According to my expectations map_fn
should execute some function in parallel. Unfortunately, it seems that it executes it sequentially. Here is a brief example I created to verify my concerns.
@tf.function
def test_mapfn():
@tf.function
def body(vals):
res = tf.constant(1, dtype=tf.float32)
for i in tf.range(5, dtype=tf.float32):
tf.print(i)
# Doing some random calculation below. Not important.

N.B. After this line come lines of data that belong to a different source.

Compound & Space group & Case & Functional & Result \\
\hline
WRu3 & P63/mmc & (10-13) surface & r²SCAN & surface energy 2.91 J/m² \\
GeSi2 & P-6m2 & - & the study of doping limits (r2SCAN, against HSE06's band edges) & p-type doping limit above the valence-band top -1.74 eV; n-type doping limit below the conduction-band bottom -0.75 eV \\
Nb2Co21C6 & Fm-3m & - & GGA-PBEsol & density 9.19 g/cm³; energy above competing phases 13 meV/atom; states at Fermi level 0.55 per eV per atom \\
CaYO2 & P4/mmm & - & GGA-PBEsol & density 5.00 g/cm³; energy above competing phases 60 meV/atom; states at Fermi level 0.23 per eV per atom \\
Mg3CdTe4 & I-42m & - & DD-r2SCANH with spin-orbit coupling & excess of the least direct gap over the band gap by DD-r2SCANH 0.00 eV \\
TiO2 & I4/mmm & (110) surface, on: cation & r2SCAN+U & adsorption energy of NH3 on a metal or metalloid ion -1.12 eV \\
LiAlNb2Se4Cl3 & R3 & - & optB86b-vdW & volume 23.9 Å³ per atom \\
pyrite-type RhTe2 & - & (210) surface & r2SCAN+rVV10 & work function 4.79 eV \\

When a (010)-oriented surface of Ba$_{2}$GaSnAs (barium gallium tin arsenide) (P2$_{1}$/m, monoclinic) (9.2-Å-thick slab) is calculated with GGA-PBEsol, the surface energy is 0.7 J/m2.
We ran GGA-PBEsol on a (101)-oriented surface of AgAl$_{4}$ intermetallic (I4/mmm, tetragonal) (8.5-Å-thick slab) and found that its surface energy is 1.1 J/m2.
We ran PET-OMat-S (machine-learned potential) on the (100) surface of Hf2Ta3VC6 (C2/m) (14.1 Å film) and found that its surface energy is 3.1 J/m2.
When a (110)-oriented surface of LiCdBO$_{3}$ (P$\bar{1}$, triclinic) (8.8-Å-thick slab) is calculated with HSEsol (remark: doubtful: it includes the strain energy of another functional's geometry), the surface energy is 1.0 J/m2.
We ran r2SCAN+SOC on a (010)-oriented surface of ScHfAu$_{4}$ intermetallic (C2/m, monoclinic) (3.5-Å-thick slab) (remark: doubtful: it includes the strain energy of another functional's geometry) and found that its surface energy is 1.7 J/m2.
We ran PET-MAD-S 1.6 (machine-learned potential) on a (100)-oriented surface of Cs$_{2}$PbCl$_{2}$At$_{2}$ (I4/mmm, tetragonal) (14.1-Å-thick slab) and found that its surface energy is 0.2 J/m2.
When a (100)-oriented surface of Cs$_{2}$RuO$_{2}$Cl$_{4}$ (I4/mmm, tetragonal) (10.9-Å-thick slab) is calculated with PET-MAD-S 1.6 (machine-learned potential), the surface energy is 0.1 J/m2.
We ran r2SCAN meta-GGA on a (100)-oriented surface of MgHg$_{4}$STe$_{4}$ (Imm2, orthorhombic) (9.1-Å-thick slab) and found that its surface energy is 0.2 J/m2.
We ran r2SCAN meta-GGA on a (001)-oriented surface of FePt$_{2}$Ni$_{6}$ intermetallic (C2/m, monoclinic) (14.4-Å-thick slab) and found that its surface energy is 2.3 J/m2.
When the (110) surface of WCo2Al (P4/mmm) (7.6 Å film) is calculated with DFT-LDA (remark: doubtful: it includes the strain energy of another functional's geometry), the surface energy is 3.2 J/m2.
We ran rev-vdW-DF2 on a (001)-oriented surface of KLiCu$_{2}$Cl$_{4}$ (potassium lithium copper chloride) (I222, orthorhombic) (12.0-Å-thick slab) (remark: doubtful: it includes the strain energy of another functional's geometry) and found that its surface energy is 0.2 J/m2.
We ran GGA-PBEsol on a (10$\bar{1}$0)-oriented surface of BaGdO$_{3}$ (barium gadolinium oxide) (R$\bar{3}$c, rhombohedral) (3.6-Å-thick slab) (remark: doubtful: the cells may differ in a second way, such as a distortion that only some of them made, so their differences needn't come from the stated change) and found that its surface energy is 0.7 J/m2.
Calculated properties

Task: estimate the r²SCAN result for a neutral Sb interstitial in LiMnSb (P4/nmm) (24-atom cell, from the pure elements) (remark: doubtful).
Answer: defect formation enthalpy ΔH_f 2.0 eV

Q: What does r²SCAN give for the point defect S_Cl (site 2 of 2) in ordered CsCl0.75Br0.25 (No. 65) (1 in 12)?
A: The substitution energy E_sub is 3.3 eV.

InBi [Immm] | PBEsol | a-axis length: 3.370 Å | b lattice parameter: 5.549 Å | c-axis length: 6.201 Å | crystallographic density Dx: 9.271 g cm⁻³ | avg. NN distance rNN: 3.101 Å | smallest interatomic separation: 3.101 Å
LaCd, (110) film, about 11 Å thick, with Hg for the outermost Cd | PBEsol | average DOS within approximately ±0.2 eV of the Fermi level: 1.124 states/eV per atom
Te₂GeO₆ [No. 14], (010) surface plane, 10.3 Å film | HSE06@PBE | electron affinity χ: 3.87 eV
TaWMo, thin film exposing the (010) face, about 14 Å thick (on the ordered crystal's own axes) | PBEsol | average DOS within approximately ±0.2 eV of the Fermi level: 0.652 states/eV per atom
L11 NiCu, (101̄0) surface plane, 5.0 Å film | PW91 | magnetic moment per atom: 0.19 μB per atom
Cu3Au-type MnNi₃, (111) surface plane, 4.1 Å film | PBE | surface formation energy: 1.95 J/m²
PbCdSe₂ [No. 166], (112̄0) surface plane, 8.3 Å film | PBEsol | avg. NN distance rNN: 2.674 Å | film thickness (nucleus to nucleus): 6.896 Å | smallest interatomic separation: 2.603 Å
Co2NiSi6 [P-3m1], (11-20) surface, 5.7 Å film | rev-vdW-DF2 | electron work function: 5.03 eV
AuCuSn₂ [No. 156], Li on the Cu site (Li_Cu) (site 3 of 3), 1 in 9 | r2SCAN | average DOS within approximately ±0.4 eV of the Fermi level: 0.307 states/eV per atom
SnSiO4 [C2] | PBE (remark: doubtful: it includes the strain energy of another functional's geometry) | formation energy: -2.03 eV atom⁻¹
Al₄B₄N₄As₃P [No. 187] | r2SCAN+rVV10 (remark: doubtful: it includes the strain energy of another functional's geometry) | ΔE_mix vs. P6̄m2 AlBNAs and P6̄m2 AlBNP: -3.359 meV/atom
Cd₃CoSeS₃ [No. 38] | optB88-vdW | calculated bandgap: 0.18 eV
Si₂CGe [No. 156], (112̄0) surface plane, 6.8 Å film | PBEsol | VBM depth below vacuum: 4.48 eV
GeCrTe₃, Ga on the Cr site (Ga_Cr) in a sheet, 1 in 6 | PBE | VBM depth below vacuum: 4.96 eV
1T-HfSe₂, freestanding sheet, 4 layers | LDA | VBM depth below vacuum: 5.53 eV
Cs6O2ICl [P-6m2] | PBE | direction-averaged optical dielectric constant: 3.260 | directionally averaged long-wavelength refractive index: 1.806
SnGe₂Si₃N₈ [No. 5], neutral vacancy on the Si sublattice (V_Si) (site 2 of 2), 28-atom cell | r2SCAN | mean outward relaxation of the nearest neighbours around the defect: 0.123 Å | largest displacement magnitude among host-lattice atoms: 0.300 Å
beta-Ge3N4 [P63/m], (0001) surface, 4.6 Å film | PBE | calculated bandgap: 0.41 eV
InGaSeTe [No. 160], freestanding sheet, 4 layers | LDA | cleavage energy: 0.19 J/m²
SiGe [Cm], In substituting for Si (site 4 of 5), 1 in 15 | rSCAN (remark: doubtful: it includes the strain energy of another functional's geometry) | substitutional energy: 0.87 eV
AlIn₃AsSb₃ [No. 160] | PET-OMat-S (machine-learned potential) | Hill-averaged shear modulus GH: 21.81 GPa | Young's modulus E in the Hill approximation: 55.80 GPa | ω_max(Γ) of the simulation cell: 289.1 cm-1 | ΔE_mix vs. P4̄3m In₄AsSb₃ and P4̄3m Al₄AsSb₃: 7.918 meV/atom | Poisson's ratio νH in the Hill approximation: 0.279 | Vickers hardness (empirical model): 3.294 GPa
Ga₅AlSb₂As₄ [No. 1] | r2SCAN | crystallographic density Dx: 5.145 g cm⁻³ | avg. NN distance rNN: 2.492 Å | a-axis length: 5.828 Å | b lattice parameter: 5.832 Å | c-axis length: 9.197 Å | mean bond length at the Sb site for 4-fold coordination: 2.621 Å
Ta₃VSe₈ [No. 12] | PBE+D3(BJ) | average DOS within approximately ±0.4 eV of the Fermi level: 0.433 states/eV per atom
Al₂AsPO₈ [No. 82] | MACE-MPA-0+D3(BJ) (machine-learned potential) | bulk modulus B: 19 GPa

| Compound | Space group | System | Method | Remark | Total spin moment per cell [μ_B] | Maximum site-projected spin moment [μ_B] |
|---|---|---|---|---|---|---|
| Al5P2Sb3 | R3m | neutral Sb vacancy (site 1 of 3), 70-atom cell | r2SCAN+D3(BJ)-ATM | doubtful: the moment doesn't fit the electron count, so bands are partly filled on this k-mesh | 0.681 | 0.067 |
| Ca6S5 | C2/m | Sb substituting for S (site 3 of 3), 1 in 15 | r²SCAN | - | 1 | 0.030 |
| BeTe | F-43m | substitutional Fe on the Be site, sublattice concentration 1/16 | PBEsol+U | doubtful: the moment doesn't fit the electron count, so bands are partly filled on this k-mesh | 3.841 | 3.484 |
| Ba2BiNbO6 | R3 | neutral Nb antisite on the Ba site (site 1 of 2), supercell of 30 atoms | r²SCAN | doubtful | 0.500 | 0.138 |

DFT results

At the r2SCAN ΔSCF on r2SCAN+rVV10 geometries level, a C atom (in C7H9Ru; bonded to 3 C and Ru) of the adsorbed product of the step O-H* + Ru(EtCp)(dmpd) → O-Ru(EtCp)* + Hdmpd (dmpd = 2,4-dimethylpentadienyl) on (101) surface of α-cristobalite SiO<sub>2</sub> with a single-silanol density of 4.9 nm⁻² (coverage 0.61 per nm²) (remark: not checked against measurements; the product may have lower forms) shows a core-level C 1s binding-energy shift (relative to C bonded to 3 C and Ru in gaseous Ru(EtCp)(dmpd), 1.42, 1.43, 1.50 and 2.23 Å from its heavy neighbours) of 0.48 eV, an initial-state part of the C 1s shift (relative to C bonded to 3 C and Ru in gaseous Ru(EtCp)(dmpd), 1.42, 1.43, 1.50 and 2.23 Å from its heavy neighbours) of 0.76 eV and a final-state (screening) part of the C 1s shift (relative to C bonded to 3 C and Ru in gaseous Ru(EtCp)(dmpd), 1.42, 1.43, 1.50 and 2.23 Å from its heavy neighbours) of -0.28 eV.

bare TiN(100) surface, surface Ti atom (bonded to 5 N, and to Si of the adsorbate; level with the adsorbate-free surface's top heavy atom) beside reacted SiH2Cl2 (split into ClH2Si (on Ti) and Cl (on Ti)), coverage 0.86 per nm²; r²SCAN ΔSCF on r²SCAN+rVV10 geometries (remark: its lab check passed, but had no case like this; its calibration, in a metal, may not carry over; other products may be lower); core-level Ti 2p3/2 binding energy (from the Fermi level, calibrated to one measured line) 454.81 eV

Calculations on one In atom on free-standing graphene with a divacancy (at its deepest site) with r²SCAN+rVV10 yield an atom-to-midplane distance of the sheet of 0.56 Å, a Bader partial charge of indium of 1.26 e and a closest In–C distance of 2.07 Å.

Calculations on RuCp adsorbed on Ru(0001) precovered with 3.9 N per nm² (1.02 nm² cell) with r²SCAN+rVV10//rev-vdW-DF2 (remark: the same calculation in rev-vdW-DF2 missed its lab check on clean surfaces; the search may have missed a lower arrangement of the layer) yield a formation energy (reference species: Ru(s), CH4(g), H2(g)) of 5.52 eV and a shift in adsorption energy vs. the clean surface (positive if weaker) of 0.07 eV.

formula, symmetry, case, functional, remark, WF [eV], expt.
WGeSi, I4mm, "(110) surface, 11.6 Å film", r2SCAN+D3(BJ)-ATM, -, 4.26, -
TaWO4, -, "(100) thin film, about 10 Å thick ({110} on the underlying tetragonal axes), with Se for the outermost O", PBEsol, -, 4.37, -
CrMoCN, P3m1, "(11-20) surface, 8.4 Å film", PBE, doubtful, 4.23, -
ThRu2Ge2, I4/mmm, "(100) surface, 8.5 Å film", PBEsol, -, 4.31, -
TaWN2, Imm2, "(100) surface, 7.3 Å film", PBE, -, 4.53, -
body-centered tetragonal indium, -, "(001) surface, 11.3 Å film", LDA, -, 4.24, "In (I4/mmm): work function = 4.09 eV (polycrystal, photoelectric effect)"
WRuO4, Cmmm, "(100) surface, 13.5 Å film", PBEsol, -, 5.69, -
HfZr, -, "(11-20) thin film, about 8 Å thick, with Mg for the outermost Hf", r2SCAN, -, 3.31, -
SnGeSb2, I-42d, "(110) surface, 5.7 Å film", r2SCAN, -, 4.44, -
PtSi (platinum silicide), -, "(100) thin film, about 11 Å thick", PBE, -, 5.01, -
TiMoCo, Ima2, "(010) surface, 11.7 Å film", LDA, -, 3.98, -
WSSe, -, "Br_{S} in a sheet, 1 in 12", PBE, doubtful, 3.48, -
ZrMoP2, Imm2, "(010) surface, 6.8 Å film", WC, -, 4.31, -
Cr3B4, Immm, "(100) surface, 4.4 Å film", r2SCAN+rVV10, doubtful, 4.90, Cr3B4 (Immm): work function = 3.1 eV (thermionic emission)
orthorhombic palladium monosilicide, -, "(100) surface, 13.9 Å film", LDA, -, 5.12, -
NbSiC2, P63mc, "(10-10) surface, 11.1 Å film", PBEsol, -, 4.24, -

amorphous InGaZnO4 (cooled at 3 K/ps), O atom (bonded to 3 In and 1 Ga; 2.82 Å from the defect) at an O vacancy (charge 0; the missing O was bonded to 3 In and 1 Zn; nearest metals Zn at 1.7 Å, In at 1.8 Å, In at 2.6 Å, In at 3.1 Å and In at 3.3 Å) by r2SCAN meta-GGA (remark: not checked against measurements; a learned potential made the glass; with the core hole its sign may differ) → initial-state ΔBE(O 1s) vs. the O mean in the defect-free film 0.33 eV, initial-state O 1s core-level shift (CLS) from the same atom's binding energy in the pristine structure -0.05 eV
clean Mo(110) surface, Hf atom (bonded to 4 Br, and to 4 Mo of the surface) of intact adsorbed HfBr4, coverage = 0.89/nm2 by RPBE ΔSCF on r2SCAN+rVV10 geometries (remark: not checked against measurements; partly dissociated, with a bond stretched by over 18%; less sure for a transition metal in a compound) → E$_{B}$(Hf 4f7/2) + Φ(adsorbate-free surface) − E$_{B}$(Hf 4f7/2 of Hf bonded to 4 Br in gas-phase HfBr$_{4}$) -3.90 eV
amorphous SiO$_{2}$ surface with an OH density of 4.1 nm⁻², reaction O-[C6H15Si]* + MoO2Cl2 → O-MoOCl2(O[C6H15Si])* at a full inhibitor layer of butyl(dimethylamino)dimethylsilane (bound by SiMe2(nBu)(NMe2) + H* → SiC6H15* + C2H7N; 2.1 per nm²), less one molecule per cell,, A = 1.45 nm², P = 10 Pa by transition-state theory on HSE06-D3(BJ)//r2SCAN+rVV10 (remark: not checked against measurements; an unconfirmed saddle; one patch of a glass that a learned potential made; the product can fall back, so it assumes a further step that takes 1 s; the slab has a lower form; with estimated vibrations) → log10 of the site-normalized net reaction rate in s⁻¹ at 250 °C, with competing channels neglected -8.7, log10 of the site-normalized net reaction rate in s⁻¹ at 400 °C, with competing channels neglected -9.0, log10 of the site-normalized net reaction rate in s⁻¹ at 550 °C, with competing channels neglected -9.9
interstitial H in amorphous In-Zn oxide (In:Zn = 1:3), 153-atom sample no. 2 by r2SCAN + transition-state theory (remark: a learned potential made the glass; the activation energy is too high, to judge by measurements) → diffusion activation energy of the defect (charge state +1, 100–400 °C) 1.48 eV, log10 of the Arrhenius prefactor of the diffusivity in cm²/s for charge +1 between 100 and 400 °C -0.4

DFT results

* Zr₃Hf₃S₂Se₁₀ (Cm, No. 8): B3LYP (remark: doubtful: it includes the strain energy of another functional's geometry) mixing energy relative to Zr₃SSe₅ and Hf₃SSe₅ in the P31m structure 0.591 meV/atom
* HfZr5S2Se10 (P1): B3LYP (remark: doubtful: it includes the strain energy of another functional's geometry) mixing energy relative to Zr₃SSe₅ and Hf₃SSe₅ in the P31m structure 0.137 meV/atom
{"formula": "Li2V7Si4S16", "sg": "P1", "xc": "r2SCAN+rVV10", "atomic volume [Å3/atom]": 18.1}
{"formula": "In23 Mg1 S48 Sc7 Tc1", "sg": "R3, No. 146", "xc": "r2SCAN", "atomic volume [Å3/atom]": 21.9}
{"formula": "barium aluminum oxide (Ba4Al6O13)", "sg": "I-43m, No. 217", "xc": "PBEsol", "calculated minimum direct band gap [eV]": 3.20}
{"formula": "rhodium gallium arsenide (Rh7Ga2As3)", "sg": "R-3m, No. 166", "xc": "r2SCAN+rVV10", "ΔHf [eV atom⁻¹]": -0.50}
{"formula": "intermetallic Co8Al7", "sg": "I4/mmm, No. 139", "xc": "r2SCAN", "ρ [g cm⁻³]": 6.43, "decomposition energy ΔEd (compound minus competing phases) [meV per atom]": 22, "cohesion energy [eV atom⁻¹]": 4.68, "electronic density of states at the Fermi level N(EF) [per eV per atom]": 0.35}
{"formula": "tantalum manganese silicide (TaMn6Si6)", "sg": "P6/mmm, No. 191", "xc": "r2SCAN", "ΔHf [eV atom⁻¹]": -0.35}
{"formula": "intermetallic Mg2TiRu2", "sg": "I4/mmm, No. 139", "case": "(001) surface plane, slab: large", "xc": "RPBE", "E_ads(H) from RPBE [eV]": -0.49, "adsorption energy of CO calculated with the RPBE functional [eV]": -1.35, "RPBE ΔΔE_ads (H − CO) [eV]": 0.86}
{"formula": "intermetallic Ti3Mo2Tc2", "sg": "Cmcm, No. 63", "case": "(101) surface plane", "xc": "r2SCAN", "surface energy σ [J/m2]": 2.86}
{"formula": "V8C3O", "sg": "P2", "xc": "r2SCAN", "atomic volume [Å3/atom]": 10.7}
{"formula": "intermetallic Ti7Rh10Ga3", "sg": "P4/mmm, No. 123", "xc": "r2SCAN", "G [GPa]": 73, "Young's modulus [GPa]": 197}
{"formula": "calcium magnesium oxide (CaMg15O16)", "sg": "Pmmm, No. 47", "xc": "HSE06", "ΔHf [eV atom⁻¹]": -2.78}
{"formula": "intermetallic LiSc4Al3", "sg": "P4/mmm, No. 123", "xc": "r2SCAN", "ΔHf [eV atom⁻¹]": -0.35}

First-principles data

Gd3SbO3 [C2/m], Ba substituting for Gd (site 2 of 3), 16.7% Ba / HSE03 (remark: not the ground state) / total magnetic moment per cell 34.8 μB / maximum local spin moment 6.927 μB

{"formula": "Fe₁₂CoGe₃", "sg": "Pm3̄m", "xc": "r2SCAN meta-GGA", "site magnetic moment (max.) [Bohr magnetons]": 2.91, "magnetisation μ0M [T]": 2.00, "absolute value of the spin polarization at EF [%]": 50, "magnetic energy difference ΔE = E_other − EFM (lowest-energy other order) [meV per magnetic atom]": 75}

res = res + tf.pow(tf.reduce_sum(tf.where(vals> 0.5, vals, tf.constant(0, dtype=tf.float32))) + tf.pow(tf.reduce_sum(vals), 0.5) - tf.pow(tf.reduce_sum(vals), tf.constant(2, dtype=tf.float32)), -i)
return res
tensor = tf.random.uniform(shape=(2, 100000000))
res = tf.map_fn(body, tensor, parallel_iterations=2)
The printed values are
0
1
2
3
4
0
1
2
3
4
If executed in parallel the code above should mix the printed values in the loop but they are printed sequentially. I know that this is pretty basic test but I noticed the same behavior with functions which take longer time to execute. The CPU is not utilized completely and seems that the function is called sequentially with unrolled inputs. I know the recommendation to use vectorized_map
but unfortunately in my use case it is not applicable since the code can’t be rewritten to comply with the requirements of vectorized_map
. Also, changing the number of parallel_iterations
doesn’t seem to affect the speed.